The veterans blend into the walls….amongst Vietnam war memorabilia, POW MIA adhesive statements, and the medals which canvass everything. The Old Miami is dense with information. It is horribly crowded, and awkwardly unmanageable. Sitting on one of the many worn couches in the corner, one is provided the opportunity to survey the information which blankets the walls. Volumes of history books condense immediately. It becomes the veritable stomach of Ares. All of the controversy of stance and position is there, yet, it is entirely unintelligible. It is hard to find a place in which the monotony of fervor is broken. It consumes everything, including those that it claims to embody and represent. With a filtered eye, one deciphers the occasional veteran. At a back table. Drunk. Muttering incoherently to himself. Disheveled. Head in hands, staring at the floor. All of the stereotypes are embodied. Entirely consistent, and yet, consumed. The veteran is meaningless here. The veteran is as disposable as the cheap postcards people send to friends, family, and acquaintances. The war they fought has already been sold. Vietnam is just an adhesive statement here.
That which once sparked so much controversy has become comfortable. As comfortable, arguably, as the couch one slouches in. The veteran has become part of the aesthetic. What does it mean when a bar is decorated with conflict? When conflict becomes comfortable and incoherent? When rather than speaking or encouraging comprehension, it serves as nothing more than an optic collage? For it functions as a sort of wallpaper to blanket banal walls.
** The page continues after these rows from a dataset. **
Formula; Symmetry; Case; Method; Remark; Result
β-Al1.25In0.25Ga0.5O3/β-Al0.75In0.25GaO3 on β-Ga2O3(010); -; -; an ML model of a dielectric-dependent hybrid+SOC; this method failed a lab check; valence band offset ΔE_v (positive if lower in β-Al₀.₇₅In₀.₂₅GaO₃) -0.16 eV
Mg₄Ta₂O₉; P-1, no. 2; V_O× defect, O-rich regime; ML-DFT (r2SCAN); -; E_f 6.66 eV
La0.5Y0.5Sc0.75Lu0.25O3/SrHf0.75Ti0.25O3 on GdInO3(001); -; -; an ML model of a dielectric-dependent hybrid+SOC; this method failed a lab check; conduction band offset ΔE_c (positive if lower in La₀.₅Y₀.₅Sc₀.₇₅Lu₀.₂₅O₃) -1.83 eV
a-ZnO-HfO₂-Al₂O₃-In₂O₃ (35.9 mol% HfO₂, 10.8 mol% Al₂O₃ and 9 mol% In₂O₃, balance ZnO); -; -; ML-r2SCAN+rVV10; a learned potential made the glass; Young modulus 118 GPa
Nd₂Cu₂O₅; Pbam, no. 55; -; ML-r2SCAN+U and HSE06; -; low-frequency dielectric constant 21.3
potassium deposited on germanium (111); -; -; ML-DFT (r2SCAN); -; areal energy density of the interface -0.02 J/m²
InCuF₅; Pnma, no. 62; -; ML-r2SCAN and r2SCAN+rVV10; -; optical dielectric constant 2.50
amorphous La73W14Hf13 oxide; -; -; ML-r2SCAN+rVV10; a learned potential made the glass; energy of formation -3.51 eV per atom
LaCu₂O₄; Cmmm, no. 65; (100) facet; an ML model of the study of adsorption in HSE06 (starting from r2SCAN's structures); -; HSE06 ΔE_ads(H) -1.61 eV
amorphous Sb43Ta37Hf20 oxide; -; -; ML-r2SCAN with HSE06's shift; "a learned potential made the glass; this method failed a lab check"; estimated E_g (Tauc) 4.31 eV
YRh deposited on zinc oxide (000-1); -; -; ML-r2SCAN with HSE06 band edges; this method failed a lab check; electron injection barrier 0.01 eV
Li₇YSc₇AgS₁₆; I4₁/amd, no. 141; (101) facet; ML-r2SCAN+rVV10; -; ionization potential (IP) 5.11 eV
Ca2MgAs2; Cmc2_1, #36; Sm-on-Mg substitution; ML-r2SCAN+rVV10 with HSE06 band edges; "further charges may be stable; 4f levels left out"; E(+1/0) - E_VBM 1.76 eV
Cd(0001) on ZnTiO3(0001) (ilmenite structure); -; -; ML-r2SCAN+rVV10; this method failed a lab check; interfacial work of separation 0.79 J/m²
Cs4Te3SeS10; Ia-3; -; ML-r2SCAN+rVV10; -; ΔH_f -0.61 eV per atom
KTaOS₂; P4/mmm, no. 123; -; ML-DFT (r2SCAN); -; hole mass 0.52 m_0
SrPb₄Se₅; I4/mmm, no. 139; -; ML-r2SCAN+rVV10; -; bulk elastic modulus 53 GPa
Ta2VAu; Ama2; -; ML-DFT (r2SCAN); -; Drude plasma energy ħΩ_p 2.34 eV
R-3m NaHoS2(0001) on Cmcm BaPdS2(010), fit 2; -; -; ML-r2SCAN+rVV10 with HSE06 band edges; 4f levels left out; valence band offset ΔE_v (positive if lower in BaPdS₂) -0.61 eV
Cd solute in Mo at 450 K; -; -; ML-DFT (r2SCAN); -; grain-boundary segregation free energy ΔG_seg -1.03 eV
amorphous Al0.7Mg0.3O0.82N0.35 on InGaP2; -; -; ML-r2SCAN with hybrid band edges; "a learned potential made the glass; this method failed a lab check"; conduction band offset ΔE_c (positive if lower in InGaP₂) 1.59 eV
Ga₀.₂₅Al₀.₇₅Sb/Ga₀.₁₈₇₅In₀.₈₁₂₅As, pseudomorphic on InP(001); -; -; ML-HSE06+SOC; this method failed a lab check; conduction band offset ΔE_c (positive if lower in Al₀.₇₅Ga₀.₂₅Sb) -1.02 eV
Sr₇(CN₂)₃F₈; R-3m, no. 166; -; ML-r2SCANh; -; estimated bandgap 4.98 eV
Th₂NiP₂; P6₃/mmc, no. 194; -; ML-r2SCAN+rVV10; -; modulus of rigidity 64 GPa
orthorhombic hafnium disilicide (010) contact to orthorhombic Si₂CN₄ (100); -; -; ML-r2SCAN+rVV10 with HSE06 band edges; this method failed a lab check; electron injection barrier 2.79 eV
CaDy₂Te₄; P2/m, no. 10; (30-2) facet; ML-r2SCAN+rVV10; 4f levels left out; ionization potential (IP) 5.23 eV
PbGe₃O₈; R-3, no. 148; -; ML-r2SCAN+rVV10; -; ΔH_f -1.60 eV per atom
amorphous B₀.₆Y₀.₄O₁.₅ gate dielectric on 4H-SiC; -; -; ML-r2SCAN with hybrid band edges; "a learned potential made the glass; this method failed a lab check"; conduction band offset ΔE_c (positive if lower in 4H-SiC) 1.68 eV
Re; P63/mmc; dilute Mn solute; ML-DFT (r2SCAN); -; dissolution energy from the elemental solute 0.22 eV
bismuth selenobromide (BiSeBr); P6₃mc, no. 186; -; ML-hybrid DFT (HSE06); -; optical dielectric constant 7.66
HgAl₄Sb₄S; I-4, no. 82; temperature: 300; ML-DFT (r2SCAN); -; lattice contribution to the thermal conductivity at 300 K (directional average, single isotope per element, r2SCAN + BTE) 2.65 W/m·K
RhTe on GaP(001); -; -; ML-DFT (r2SCAN); -; areal energy density of the interface 0.57 J/m²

The owner is undoubtably proud, adamant, staunch even, in the necessity for the previous wars. Yet, he allows this position to evaporate. The stance is everywhere, and yet, nowhere is it intelligible. It is the overwhelming nature of this mass production, this over-the-top ensemble that dilutes everything. It is not hard to imagine how controversial this bar’s crowd truly is. Those that frequent are inevitably those that would have protested the war during the sixties and seventies. Some did. Do they realize the contradiction that their beer purchase, and tip money provoke? Perhaps it is the subdued nature of that which surrounds which allows this occurrence. Perhaps, it has become acceptable. Perhaps, as the veteran, the past represents itself as part of the collage, and nothing else. Perhaps, it is not represented at all. It is as though the Old Miami is self-defeating.
The experience is similar to looking a map of Vietnam. All one perceives is the black ink which outlines various segments of the country. One sees Vietnam without ever really seeing it at all. Similarly, one sees the various objects which commemorate the war, without understanding the position that they signify. “The surface conceals the interior.”